The 35-year-old Education Minister was attending a meeting on August 27 of the President with a group of newly enrolled students from ethnic minority groups, who successfully passed entry exams, when Saakashvili said that Shashkin, whose “both first and second names are of Russian origin,” was an example that Georgia was giving equal opportunities to every of its citizen despite of their ethnic background.

“Dimitri leads, personally for me, the most important ministry – the Education Ministry. I hope, time will pass and historians will evaluate his work as the activity of an important, Georgian national statesman; then certainly he will hold other posts; he can achieve everything. Today there is the situation in Georgia, when any person, either Shashkin or… a representative of any other ethnic group can become the President, because we have created the situation, wherein the Georgian people perceive themselves as one whole,” he said.
 
Shashkin, who became the education minister in December, 2009, first joined the government in February, 2009, when he was appointed as the minister in charge of prison system. Before that he had worked for the U.S. International Republican Institute’s (IRI) Georgia representation on various positions, including as a resident country director in 2007-2009.
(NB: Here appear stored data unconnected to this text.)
1. Sc3FeRh2 (P4/mmm): HSE03 calculated band gap 0.00 eV
2. MoRh2Zn (P4/mmm): AM05 volume 13.7 Å³/atom
3. NaLiAu2Pb2Te4 (P2): PET-OMat-S (machine-learned potential) volume 31.6 Å³/atom
4. Ga2AlN2Sb (Cm): DFT (PBEsol) density of states within about 0.2 eV of the Fermi level 0.214 states/eV per atom
5. Cs2AuCl (R-3m): vdW-DF2 (remark: without LO-TO splitting) top optical phonon 114 cm-1
6. HgZn2Te3 (P3m1), +1.2% shear strain between [1-100] and [11-20]: PET-OMAD-S (machine-learned potential) energy relative to the unstrained cell 0.259 meV/atom, shear stress 0.234 GPa
7. Y3AsSe2 (C2/m): DFT (r2SCAN) lattice constant a 7.087 Å, lattice constant b 4.092 Å, lattice constant c 10.01 Å, density 5.714 g/cm³, mean distance to the nearest neighbour 2.869 Å, mean distance from As to its 6 nearest neighbours 2.850 Å
8. BaScAgSe3 (Cmcm): DFT (PBEsol) mean electron mass 0.77 m_e
9. LiYAuIn (F-43m): DFT (PBEsol) lowest optical phonon at the zone centre (negative if imaginary) 117.2 cm⁻¹, mean lattice thermal conductivity at 300 K 3.529 W/(m K), mean lattice thermal conductivity at 300 K with a single isotope of each element 3.551 W/(m K)
10. Sr2Cu2MgO2Se2 (I4/mmm): DFT (r2SCAN) energy of formation -1.87 eV/atom
11. HfZrSe2Te2 (C2/m), -2.4% biaxial strain in the (100) plane: r²SCAN+D3(BJ) lowest optical phonon at the zone centre (negative if imaginary) 65.84 cm⁻¹
12. BeZnS2 (Pmn21): PET-OMAD-S (machine-learned potential) shear modulus (Hill average) 45.88 GPa, Young's modulus (Hill average) 116.2 GPa, Poisson's ratio (Hill average) 0.267, longitudinal speed of sound in a polycrystal 6.436 km/s, transverse speed of sound in a polycrystal 3.631 km/s, elastic Debye temperature 472.1 K
13. Mg2HgZn2O5 (R3m): DFT (PBEsol) energy of formation -1.66 eV/atom
14. Sc3CuO6 (P-1), +3% biaxial strain in the (010) plane, other dimensions held: hybrid DFT (HSE06) calculated smallest direct gap 2.260 eV
15. Mg3SnS2Te2 (P3m1), at 6 GPa: DFT (PBEsol) lowest optical phonon at the zone centre (negative if imaginary) -50.47 cm⁻¹
16. Zn2SnS4 (I-4), on the lattice of Zn2SnSe4: hybrid DFT (HSE06) calculated smallest direct gap 2.292 eV
17. LaRhH6 (R-3m): DFT (r2SCAN) mean electron mass 0.58 m_e
18. Co2Ga2Ge (P-3m1): hybrid DFT (HSE06) volume 13.2 Å³/atom
19. Ca3Pd6Sn2Pb (C2/m): hybrid DFT (HSE06) volume 21.5 Å³/atom
20. Ti3NbCo4Ni2Al2 (Cm): DFT (PBEsol) volume 12.7 Å³/atom
21. PbCdSSe (P63mc): PET-OMat-S (machine-learned potential) energy of formation -0.49 eV/atom
22. TiSi3C4 (Pmm2), +1% biaxial strain in the (001) plane: SevenNet-l3i5 (machine-learned potential) volume 11.1 Å³/atom
23. CaO2 (Cmcm): DFT (PBEsol) (remark: without LO-TO splitting) top optical phonon 898 cm-1
24. Cd4HgSSe4 (R3m): WC (remark: doubtful: it includes the strain energy of another functional's geometry) energy of formation -0.48 eV/atom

Simulation summary

Cu6ScSi2 in P4/mmm, #123, (113) surface plane by r²SCAN → work function Φ 4.49 eV
trititanium pentoxide (Ti3O5) in C2/m, #12, (102) surface plane by r²SCAN → work function Φ 3.32 eV
Bi2Pb2Ba in I4/mmm, #139, (112) surface plane by r2SCAN+rVV10 → work function Φ 3.61 eV
V3B4 in Immm, (112) surface by r²SCAN → work function Φ 4.72 eV
TiZr2N2 in C2/m, #12, (101) surface plane by r²SCAN → work function Φ 2.58 eV
chromium arsenide (CrAs) in P63/mmc, #194, (20-23) surface plane by r²SCAN → work function Φ 4.74 eV
FeNb8 in Fmmm, #69, (010) surface plane, treated as non-magnetic by r²SCAN → work function Φ 3.92 eV
Tl3Tb5 in I4/mcm, #140, (112) surface plane by r²SCAN → work function Φ 3.25 eV
Zr2N in P42/mnm, #136, (201) surface plane by r²SCAN → work function Φ 2.97 eV
CdAg4Sr in Cmmm, #65, (130) surface plane by r²SCAN → work function Φ 3.60 eV
Nb5ZrC6 in C2/m, #12, (131) surface plane by r²SCAN → work function Φ 3.48 eV
HfZr3N2 in P-3m1, (20-21) surface by r²SCAN → work function Φ 3.47 eV
Tc2Co in Cmcm, (151) surface by r²SCAN → work function Φ 4.57 eV
ZnPtGe in F-43m, #216, (110) surface plane by r²SCAN → work function Φ 4.62 eV
Al2Ni in I4/mmm, #139, (213) surface plane, treated as non-magnetic by r²SCAN → work function Φ 4.30 eV
Sc2N in R-3m, #166, (10-17) surface plane by r2SCAN+rVV10 → work function Φ 3.11 eV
First-principles data

[DFT-r2SCAN] HfTi3O8 (space group Pmmm), +1.6% uniaxial strain along [010]: energy relative to the unstrained structure = 3.276 meV/atom, stress along the uniaxial loading direction (positive for tension) = 6.265 GPa
[SevenNet-l3i5 (machine-learned potential)] Co2SiO4 (space group Fd-3m), +3% biaxial strain in the (001) plane, other dimensions held: energy relative to the unstrained structure = 18.23 meV/atom, mean biaxial stress (tension positive) = 9.112 GPa
[DFT-PBEsol] La2LuAlO6 (space group C2/m), -3.6% uniaxial strain along [010], other dimensions held: energy relative to the unstrained structure = 15.97 meV/atom, stress along the uniaxial loading direction (positive for tension) = -11.30 GPa
[DFT-PBE] SrPbTi2O6 (space group P4/mmm), -0.5% biaxial strain in the (001) plane: energy relative to the unstrained structure = 0.769 meV/atom, mean biaxial stress (tension positive) = -1.684 GPa
[PET-OMat-S (machine-learned potential)] ordered Nb0.75Ta0.25O2 (space group C222), -2% biaxial strain in the (100) plane: energy relative to the unstrained structure = 6.168 meV/atom, mean biaxial stress (tension positive) = -4.148 GPa
[DFT-PBE] HfZr2NbO8 (space group P-4m2), +1.5% biaxial strain in the (001) plane: energy relative to the unstrained structure = 8.106 meV/atom, mean biaxial stress (tension positive) = 7.862 GPa
[DFT-PBEsol] Ba2TiSnO6 (space group P4/mmm), +1% biaxial strain in the (110) plane: energy relative to the unstrained structure = 2.390 meV/atom, mean biaxial stress (tension positive) = 3.122 GPa
[DFT-PBE] ZnAl2Se4 (space group I-4), -3% uniaxial strain along [001], other dimensions held: energy relative to the unstrained structure = 4.315 meV/atom, stress along the uniaxial loading direction (positive for tension) = -1.873 GPa
[MACE-MPA-0 (machine-learned potential)] ordered HgSe0.8Te0.2 (space group I-4m2), -1% uniaxial strain along [001]: energy relative to the unstrained structure = 0.183 meV/atom, stress along the uniaxial loading direction (positive for tension) = -0.179 GPa
[PET-OMAD-S (machine-learned potential)] BiRuO3 (space group R3c), -3.6% biaxial strain in the (0001) plane, other dimensions held: energy relative to the unstrained structure = 53.32 meV/atom, mean biaxial stress (tension positive) = -21.98 GPa
[revPBE+D3(BJ)] BaMg2Bi2 (space group P-3m1), +2.4% uniaxial strain along [0001]: energy relative to the unstrained structure = 3.947 meV/atom, stress along the uniaxial loading direction (positive for tension) = 1.671 GPa
[rev-vdW-DF2] Sn4SSe2Te (space group Pmmm), +4.5% shear strain between [001] and [010]: energy relative to the unstrained structure = 2.290 meV/atom, shearing stress (τ) = 0.507 GPa
[PET-OMat-S (machine-learned potential)] NiFe (space group C2/m), +0.8% uniaxial strain along [001]: energy relative to the unstrained structure = 0.482 meV/atom, stress along the uniaxial loading direction (positive for tension) = 1.761 GPa
[DFT-PBEsol] Dion–Jacobson layered perovskite CsLaNb2O7, +0.75% uniaxial strain along [001]: energy relative to the unstrained structure = 0.137 meV/atom, stress along the uniaxial loading direction (positive for tension) = 0.547 GPa
[optB88-vdW] Ge2ZrTiO6 (space group R3m), +2.4% uniaxial strain along [0001], other dimensions held: energy relative to the unstrained structure = 3.211 meV/atom, stress along the uniaxial loading direction (positive for tension) = 3.116 GPa
[rigid-ion Morse (force field)] ordered Ge0.5Si0.5O2 (space group Cmmm), -1% biaxial strain in the (100) plane: energy relative to the unstrained structure = 3.229 meV/atom, mean biaxial stress (tension positive) = -5.929 GPa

DFT results

Formula	Case	Method	Remark	Result
MoO2I2* dissociation to MoOI2* + O* at the (110) surface of molybdenum	-	optB88-vdW//rev-vdW-DF2	this method puts whole depositions too far uphill	ΔE of reaction with adsorbates at infinite separation -0.32 eV
pristine Ru(0001)	reaction Ru(tmm)(CO)3 → C7H5O3Ru* + H* (by C-H scission; Ru(tmm)(CO)3 = tricarbonyl(trimethylenemethane)ruthenium) at a full inhibitor layer of iodoethane (bound by EtI → C2H4* + I* + ½ H2; 2.5 per nm²), simulation cell cross-section 1.57 nm²	rev-vdW-DF2//r2SCAN+rVV10	not checked against measurements	energy change of reaction from isolated reactants to adsorbed products 0.25 eV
Compound  Symmetry  System  Functional  Remark  Result
VWB₄  Pmmm  -1% uniaxial strain parallel to [100]  r2SCAN  -  V/N 8.2 Å³/atom
Co₂CuAl₃  P4/mmm  under biaxial strain of +1.5% in the (100) plane  r2SCAN+rVV10  -  V/N 11.9 Å³/atom
Rb3MnH6  Fm-3m  -  r2SCAN+SOC  -  D(E) averaged from about 0.2 eV below to about 0.2 eV above EF 0.644 states/eV per atom; largest single-site spin moment (m_max) 2.281 μB; max. abs. orbital moment on a single atom 0.075 μB
MgCoIrSn  F4̄3m  (110) in-plane biaxial strain of +3%, no out-of-plane cell relaxation  HLE17  -  D(E) averaged from about 0.2 eV below to about 0.2 eV above EF 0.488 states/eV per atom; avg. Fermi velocity vF 5.779 10⁵ m/s; spin polarisation near the Fermi level -14.67 %; largest single-site spin moment (m_max) 1.453 μB
In₆PBi₂Sb₃  Cm  +1% uniaxial strain parallel to [001]  PBEsol  -  D(E) averaged from about 0.4 eV below to about 0.4 eV above EF 0.104 states/eV per atom; strain energy 0.442 meV per atom; σ (uniaxial, tension positive) 0.440 GPa
InAl3Sb2As2  R3m  -  HSE06  -  calculated bandgap 0.34 eV
Si₅C  P2/m  under biaxial strain of -0.75% in the (001) plane  GFN1-xTB (tight binding)  -  D(E) averaged from about 0.4 eV below to about 0.4 eV above EF 0.172 states/eV per atom; strain energy 1.420 meV per atom; average in-plane stress (σxx + σyy)/2 (tensile > 0) -1.643 GPa
Ti₃TaZn₂C₂  P3m1  -  PET-MAD-S 1.6 (machine-learned potential)  without LO-TO splitting  highest Γ-point phonon frequency 668 cm-1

Simulation summary

Within PBEsol, CdTe: CdTe with 1 In and 1 P added, and 1 Cd and 2 Te removed, in charge state −2, structure 004d8d is found to have an E − E_initial of -0.45 eV.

First-principles data

At the r2SCAN meta-GGA level, a nitrogen-on-gallium antisite in alpha-gallium nitride (total magnetization (μB): 1 for q = +3, 0 for q = +2) (remark: one charge would lose its carrier to a band) shows an offset ΔQ of the potential energy curve minima for charge states +3 and +2 of 1.82 amu^½ Å and a peak atomic displacement for the +3/+2 charge-state pair of 0.17 Å.

According to HISS, the indium vacancy in zinc-blende indium phosphide (total spin moment of 1 μB in the 0 charge state and 2 μB in the -1 charge state, with a metastable structure in the 0 charge state) (remark: the same atoms are lower as another defect; may be a broken-symmetry spin state; the spin is unsure) has an offset ΔQ of the potential energy curve minima for charge states 0 and -1 of 4.98 amu^½ Å and a peak atomic displacement for the 0/-1 charge-state pair of 0.48 Å.

According to DD-r2SCAN, Co on Ga's site in InGaZnO4 (P2/m) (with its cations ordered, net spin 3 μB at charge +1 and 4 μB at charge 0) (remark: the spin is unsure) has an offset ΔQ of the potential energy curve minima for charge states +1 and 0 of 1.86 amu^½ Å and a peak atomic displacement for the +1/0 charge-state pair of 0.17 Å.

At the HISS level, titanium replacing silicon in 4H-silicon carbide (P6$_{3}$mc) (at the k site of Si, total magnetic moment 0 μ_B for q = 0 and 1 μ_B for q = -1) shows an offset ΔQ of the potential energy curve minima for charge states 0 and -1 of 0.75 amu^½ Å and a peak atomic displacement for the 0/-1 charge-state pair of 0.08 Å.

According to r2SCAN meta-GGA, a boron–nickel defect pair (B$_{\mathrm{Si}}$–Ni$_{\mathrm{i}}$) in diamond cubic silicon (Fd-3m) (total magnetization (μB): 1 for q = 0, 0 for q = -1) has an offset ΔQ of the potential energy curve minima for charge states 0 and -1 of 5.29 amu^½ Å and a peak atomic displacement for the 0/-1 charge-state pair of 0.66 Å.

According to HSE06 hybrid DFT, a native hafnium interstitial in monoclinic hafnium oxide (P2$_{1}$/c) (total spin moment of 1 μB in the +1 charge state and 0 μB in the 0 charge state, with a metastable structure in the 0 charge state) has an offset ΔQ of the potential energy curve minima for charge states +1 and 0 of 2.39 amu^½ Å and a peak atomic displacement for the +1/0 charge-state pair of 0.13 Å.

According to DD-r2SCAN, the oxygen vacancy in α-quartz silica (total spin moment of 1 μB in the +1 charge state and 0 μB in the 0 charge state, with a metastable structure in the +1 charge state) (remark: one charge is never the lowest (negative U)) has an offset ΔQ of the potential energy curve minima for charge states +1 and 0 of 2.93 amu^½ Å and a peak atomic displacement for the +1/0 charge-state pair of 0.31 Å.

At the r2SCAN meta-GGA level, substitutional gold in diamond-cubic germanium (Fd-3m) (total magnetization (μB): 0 for q = +1, 1 for q = 0) (remark: the spin is unsure; depends on the cell's size) shows an offset ΔQ of the potential energy curve minima for charge states +1 and 0 of 2.42 amu^½ Å and a peak atomic displacement for the +1/0 charge-state pair of 0.09 Å.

Simulation summary

compound & symmetry & functional & remark & result & observed \\
\hline
Dy₈Si₈O₂₇ (11-1) & P2/m & r²SCAN & - & E_surf 1.12 J/m² & - \\
α-silver aluminum oxide & - & an optimally tuned hybrid with spin-orbit coupling & - & calculated band-gap energy 3.49 eV & band gap = 3.2 eV (3-layer polytype, powder, diffuse reflectance) \\
HfTi₄N₄ & I4/m & r²SCAN & - & crystal density 7.18 g/cm3; decomposition energy ΔEd (compound minus competing phases) 47 meV per atom; atomisation energy per atom 6.68 eV per atom; DOS at the Fermi level 0.48 per eV per atom & - \\
AgAl₅S₈ & R-3m & r2SCAN+rVV10 & - & magnetization M 0.00 μB/atom & - \\
magnesium hexafluorostannate & R-3 & HSE06 & - & calculated minimum direct energy gap 7.80 eV & - \\
K₂NbSe₂ (0001) & R3m & r2SCAN+rVV10 & - & electron work function 3.33 eV & - \\
Ba4Tb8Rh14Ir9 & P2/m & r²SCAN & 4f levels left out & calculated band-gap energy 0.00 eV & - \\
K₄Mo₂O₇(O₂) & P1 & HSE06 & - & calculated band-gap energy 4.90 eV & - \\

First-principles data

NiPdTl$_{12}$ intermetallic (I4/mmm)
functional: vdW-DF3-opt2
remark: doubtful: the cell and its end members may not have kept one structure
energy of mixing from PdTl6 and NiTl6 in the P4/mmm structure: 0.258 meV/atom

Computed values

Compound	Space group	Theory	Result
Ca3CuAl3Si2	P-62m	r2SCAN meta-GGA	colour parameter L* 81; colour parameter a* -1; b* coordinate in CIELAB colour space 4; chroma in the CIE L*a*b* colour space 4
rhombohedral FrNiP3O9	R32	r²SCAN+U	m*_DOS (electrons) 16 mₑ; effective DOS Nc (T = 300 K) 1.6e+21 per cm³; energy separation to the next conduction band of the same spin 0.00 eV; hole effective mass mp* 15 mₑ; hole DOS effective mass 16 mₑ; effective density of states in the valence band at room temperature 1.6e+21 per cm³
compound & space group & method & remark & result \\
\hline
InIrRhTi & F-43m & DFT (PBEsol) & doubtful: the cell is unstable against strain in DFT & elastic stiffness c11 142.8 GPa; elastic stiffness c12 248.7 GPa; elastic stiffness c44 75.97 GPa \\
Cu$_{3}$Ga$_{2}$Zn & P4/mmm & PET-OMat-S (machine-learned potential) & doubtful: the cell is unstable against strain in DFT & elastic stiffness c11 89.78 GPa; elastic stiffness c12 98.91 GPa; elastic stiffness c13 92.53 GPa; elastic stiffness c33 149.9 GPa; elastic stiffness c44 50.39 GPa \\
LiO$_{2}$Sc & R-3m & DFT (PBEsol) & doubtful: the cell is unstable against strain in DFT & elastic stiffness c11 226.4 GPa; elastic stiffness c12 63.32 GPa; elastic stiffness c13 48.18 GPa; elastic stiffness c33 295.1 GPa; elastic stiffness c44 -14.37 GPa \\
InOSn$_{3}$ & Pm-3m & SevenNet-l3i5 (machine-learned potential) & - & elastic stiffness c11 43.42 GPa; elastic stiffness c12 28.93 GPa; elastic stiffness c44 -2.85 GPa \\
Ca$_{2}$SiTe$_{4}$ & I-42m & DFT (PBEsol) & doubtful: the cell is unstable against strain in DFT & elastic stiffness c11 24.82 GPa; elastic stiffness c12 6.43 GPa; elastic stiffness c13 4.84 GPa; elastic stiffness c33 8.37 GPa; elastic stiffness c44 -3.97 GPa \\
Mg2AsH & R-3m & DFT (PBEsol) & doubtful: the cell is unstable against strain in DFT & elastic stiffness c11 82.82 GPa; elastic stiffness c12 62.55 GPa; elastic stiffness c13 53.92 GPa; elastic stiffness c33 65.64 GPa; elastic stiffness c44 61.95 GPa \\
In$_{3}$PtSn$_{8}$ & Pm-3m & DFT (PBEsol) & - & elastic stiffness c11 76.72 GPa; elastic stiffness c12 41.87 GPa; elastic stiffness c44 -2.12 GPa \\
Zn2PtAg & P4/mmm & SevenNet-l3i5 (machine-learned potential) & - & elastic stiffness c11 156.5 GPa; elastic stiffness c12 91.36 GPa; elastic stiffness c13 117.5 GPa; elastic stiffness c33 186.0 GPa; elastic stiffness c44 34.18 GPa \\
Ag$_{2}$FO$_{2}$Rh & P-3m1 & SOGGA11 & doubtful: the cell is unstable against strain in DFT & elastic stiffness c11 113.5 GPa; elastic stiffness c12 68.33 GPa; elastic stiffness c13 57.41 GPa; elastic stiffness c33 65.08 GPa; elastic stiffness c44 -72.23 GPa \\
GeO$_{6}$Ru$_{2}$ & P-31m & DFT (PBEsol) & doubtful: the cell is unstable against strain in DFT & elastic stiffness c11 -21.93 GPa; elastic stiffness c12 581.6 GPa; elastic stiffness c13 192.7 GPa; elastic stiffness c33 344.2 GPa; elastic stiffness c44 176.0 GPa \\
AsClMgSr & R3m & PET-OMat-S (machine-learned potential) & doubtful: the cell is unstable against strain in DFT & elastic stiffness c11 62.80 GPa; elastic stiffness c12 13.35 GPa; elastic stiffness c13 1.33 GPa; elastic stiffness c33 15.82 GPa; elastic stiffness c44 -3.88 GPa \\
CuGeMgPd & F-43m & MACE-MPA-0 (machine-learned potential) & - & elastic stiffness c11 94.47 GPa; elastic stiffness c12 96.45 GPa; elastic stiffness c44 25.27 GPa \\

Computed values

| compound | space group | system | method | formation energy with Fermi level in mid gap [eV] |
|---|---|---|---|---|
| Ra2Se3Sr | #164 | interstitial H atom (H(i)), in the growth that favours it most | r²SCAN+rVV10 with HSE06 band edges | 1.67 |
| ordered Mg0.25Cd0.75S | #215 | Al substitutional on Mg (Al(Mg)), in the growth that favours it most | r²SCAN+rVV10 with HSE06 band edges | -0.76 |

Calculated properties

compound & symmetry & system & method & remark & calculated bandgap energy [eV] & measured \\
\hline
C11b NbSi2 & I4/mmm & - & HSE03 & - & 0.00 & NbSi2 (P6222): band gap = 0 eV (a metal, no gap) \\
Pb2FeNbO6 & Fm-3m & +2.4% uniaxial strain along [110] & TPSS & not the ground state & 0.21 & unstrained PbFe0.5Nb0.5O3 (perovskite, Cm): band gap = 2.55 eV (powder, UV-Vis spectroscopy) \\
At the a hydrogen-like model (on r2SCAN+rVV10's band mass) level, Sb_Si in ordered CdGe0.5Si0.5As2 [I-4] (remark: a hydrogen-like estimate) shows a defect's deepest level by HSE06, from the nearer band edge of 0.00 eV and a Sb's donor level below the conduction-band bottom, by HSE06 of 0.00 eV.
Calculated properties

We ran PET-OMAD-S (machine-learned potential) on SrGe2Te3 (space group P-3m1) and found that its volume is 29.3 Å³ per atom.
When Zn2MgTe3 (space group P31m) is calculated with PET-OMAD-S+D3(BJ) (machine-learned potential), the volume is 28.6 Å³ per atom.
We ran BEEF-vdW on NbCoSi (space group F-43m) (+1.5% uniaxial strain along [111]) and found that its volume is 15.0 Å³ per atom.
When ScGaAlN3 (space group Imm2) (at 5 GPa) is calculated with GGA-PBEsol, the volume is 9.5 Å³ per atom.
When zinc-blende Si0.5Ge0.5 (uniaxial strain ∥ [110]: -0.5%) is calculated with Tersoff (force field), the volume is 21.2 Å³ per atom.
When Ga7NSb6 (space group I-4m2) is calculated with r²SCAN, the volume is 25.7 Å³ per atom.
We ran PET-OMat-S (machine-learned potential) on Sc3K3Se2STe3 (space group Cm) (uniaxial strain ∥ [100]: +1.6%) and found that its volume is 29.3 Å³ per atom.
We ran r2SCAN+D3(BJ) on Zr4N4At3Br (space group Fmm2) and found that its volume is 24.7 Å³ per atom.
When Na4CdN2 (space group R-3m) is calculated with PET-OMAD-S (machine-learned potential), the volume is 17.3 Å³ per atom.
When In2RuFeSc2 (space group Amm2) (uniaxial strain ∥ [100]: +1.2%) is calculated with MACE-MPA-0 (machine-learned potential), the volume is 18.3 Å³ per atom.
When Pd5Mo (space group P-62m) is calculated with GGA-PBEsol, the volume is 14.5 Å³ per atom.
We ran LDA on BiSb3Te4S2 (space group Pm) and found that its volume is 28.5 Å³ per atom.
When GaTaTiC (space group P-3m1) (-3% biaxial strain parallel to (0001)) is calculated with HISS, the volume is 13.1 Å³ per atom.
When ordered InGa0.5Al0.5NP (space group Amm2) is calculated with PET-OMAD-S (machine-learned potential), the volume is 17.4 Å³ per atom.
We ran r2SCAN+rVV10 on TaNb2Ru (space group F-43m) and found that its volume is 16.5 Å³ per atom.
When NiRu3 (space group P-6m2) is calculated with LDA, the volume is 12.5 Å³ per atom.
When La3Y3Bi3TeSe2 (space group Cm) is calculated with r2SCAN+D3(BJ)-ATM, the volume is 30.6 Å³ per atom.
When Hf2CSe (space group R-3m) is calculated with GGA-PBEsol, the volume is 15.7 Å³ per atom.
When SrPbBa2O4 (space group P4/mmm) is calculated with SevenNet-l3i5 (machine-learned potential), the volume is 20.2 Å³ per atom.
We ran rVV10 on ordered Sr0.5Ca0.5I1.5Br0.5 (space group C2/m) and found that its volume is 40.9 Å³ per atom.
When ordered CuGa0.5Al0.5Te2 (space group I-4) is calculated with r²SCAN, the volume is 27.4 Å³ per atom.
When CsBeAs (space group P4/nmm) is calculated with r2SCAN+rVV10, the volume is 24.7 Å³ per atom.
We ran TPSS on Fe (space group Fm-3m) (remark: doubtful) and found that its volume is 10.0 Å³ per atom. In experiments on it, the volume is 11.58 Å³/atom (diffraction).
When Mg3BeSe2Te2 (space group Pmm2) is calculated with GGA-PBEsol, the volume is 26.8 Å³ per atom.
When B4P2AsSb (space group Amm2) (external pressure of 5 GPa) is calculated with PET-OMAD-S+D3(BJ) (machine-learned potential), the volume is 12.7 Å³ per atom.
We ran MS1 on AuCuRb2C4 (space group Pmmm) and found that its volume is 27.0 Å³ per atom.
When RhFrF6 (space group R-3) is calculated with GGA-PBEsol (remark: doubtful: two programs disagree under PBEsol), the volume is 18.5 Å³ per atom.
When SrNi2Si (space group R-3m) is calculated with GGA-PBEsol, the volume is 17.9 Å³ per atom.
When AlInSbBi (space group Pmm2) (-1.6% biaxial strain parallel to (010)) is calculated with vdW-DF2, the volume is 37.1 Å³ per atom.
We ran HSE on Al2Nb3 (space group P4/mbm) and found that its volume is 16.9 Å³ per atom.
We ran PET-OMAD-S (machine-learned potential) on ordered MgGe2Te0.5SSe1.5 (space group Cm) and found that its volume is 21.3 Å³ per atom.
When Ta5Ru (space group P4/mmm) is calculated with r²SCAN, the volume is 17.2 Å³ per atom.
Simulation summary

| formula | case | functional | remark | result |
|---|---|---|---|---|
| gaseous MnO2 | name: manganese dioxide | CCSD(T)//ωB97X-D3(BJ) | not checked against measurements | vertical detachment energy of the anion 2.81 eV |
| gaseous RuO3F | name: fluorotrioxoruthenium | B2GP-PLYP-D3(BJ)//ωB97X-D3(BJ) | not checked against measurements; the double hybrid and the other functionals disagree; spin-contaminated | vertical detachment energy of the anion 5.03 eV |
| gaseous CF3OCF=CF2 | name: perfluoro(methyl vinyl ether) | ωB97M-V//ωB97X-D3(BJ) | not checked against measurements; spin-contaminated | vertical detachment energy of the anion 2.33 eV |
| gaseous Sb(NMe2) | name: (dimethylamido)antimony | CCSD(T)//ωB97X-D3(BJ) | not checked against measurements | vertical detachment energy of the anion 1.06 eV |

Although little known for the public at the time of joining the government, he was a familiar face in the political circles, as he was also engaged in consultancy of the political parties and election campaigns.

Recently Shashkin came under fire from certain groups, including those with close links to the authorities, slamming him of, as critics claim, continuing policy of reversing from the course of education reform, which was started shortly after the Rose Revolution and which was actively pursued by Alexander Lomaia, now Georgia’s UN ambassador and education minister in 2004-2007.

Lomaia in his July interview with Georgian daily, 24 Saati, said it seemed to him, that “a broad picture, which shows place and importance of education in the country’s development perspective has become blur and this [broad picture] is not always clearly visible behind new initiatives” in the education system.

Tea Tutberidze of an influential Tbilisi-based think-tank, Liberty Institute, has been leading recent spate of attacks against Shashkin, also suspected him of misusing state funds. She has requested financial documentations from the Education Ministry for the period under the Shashkin’s ministerial tenure, but said she had so far failed to obtain them accusing the ministry of hiding public information.

On August 25 the Education Ministry announced, that its internal audit had found GEL 600,000 misappropriation case, which, according to the ministry’s internal audit, was committed in 2008 under the ministerial tenure of Ghia Nodia, a professor of political science at Tbilisi-based Ilia State University. The Education Ministry said in early August, that it was also studying some of the suspicious financial circumstances involving the period between 2007 and 2009. Shashkin’s critics perceived the announcement as his response to series of his criticism.

On August 26, when Saakashvili was meeting with a group of school teachers in presence of Dimitri Shashkin and speaking about the education system reform priorities, the President praised him as “very high-class minister.”

Education Priorities

In recent weeks, President Saakashvili spoke much in number of his public speeches about priority of the education system.

On August 26 he told group of teachers to ”forget" international law studies, jurisprudence and economics, describing these fields as "totally secondary in respect of today's requirements".

Focus instead should be made on mathematics, physics, engineering, IT technologies and architecture and the state funding will be directed towards these fields, he said.

Saakashvili also said that introduction of new classes in public schools was planned, involving Georgian folk dance and sports classes, as well as civil defense classes; this latter, he said, was required for "total defense" system.

"Our country faces serious challenges; our country was bombed; a serious aggressor is deployed within our borders and we should create total defense system in Georgia's each and every village. We have more than enough arms in police stations' depots to hand them over to people, but all these should be prepared on the level of civil defense system," Saakashvili said.

He also reiterated that focus should be made on English-language learning, saying that Russia “is an authoritarian, feudal, backward state in impasse.” “So our source of information today is English language; I also be very happy if we also learn Chinese,” Saakashvili added.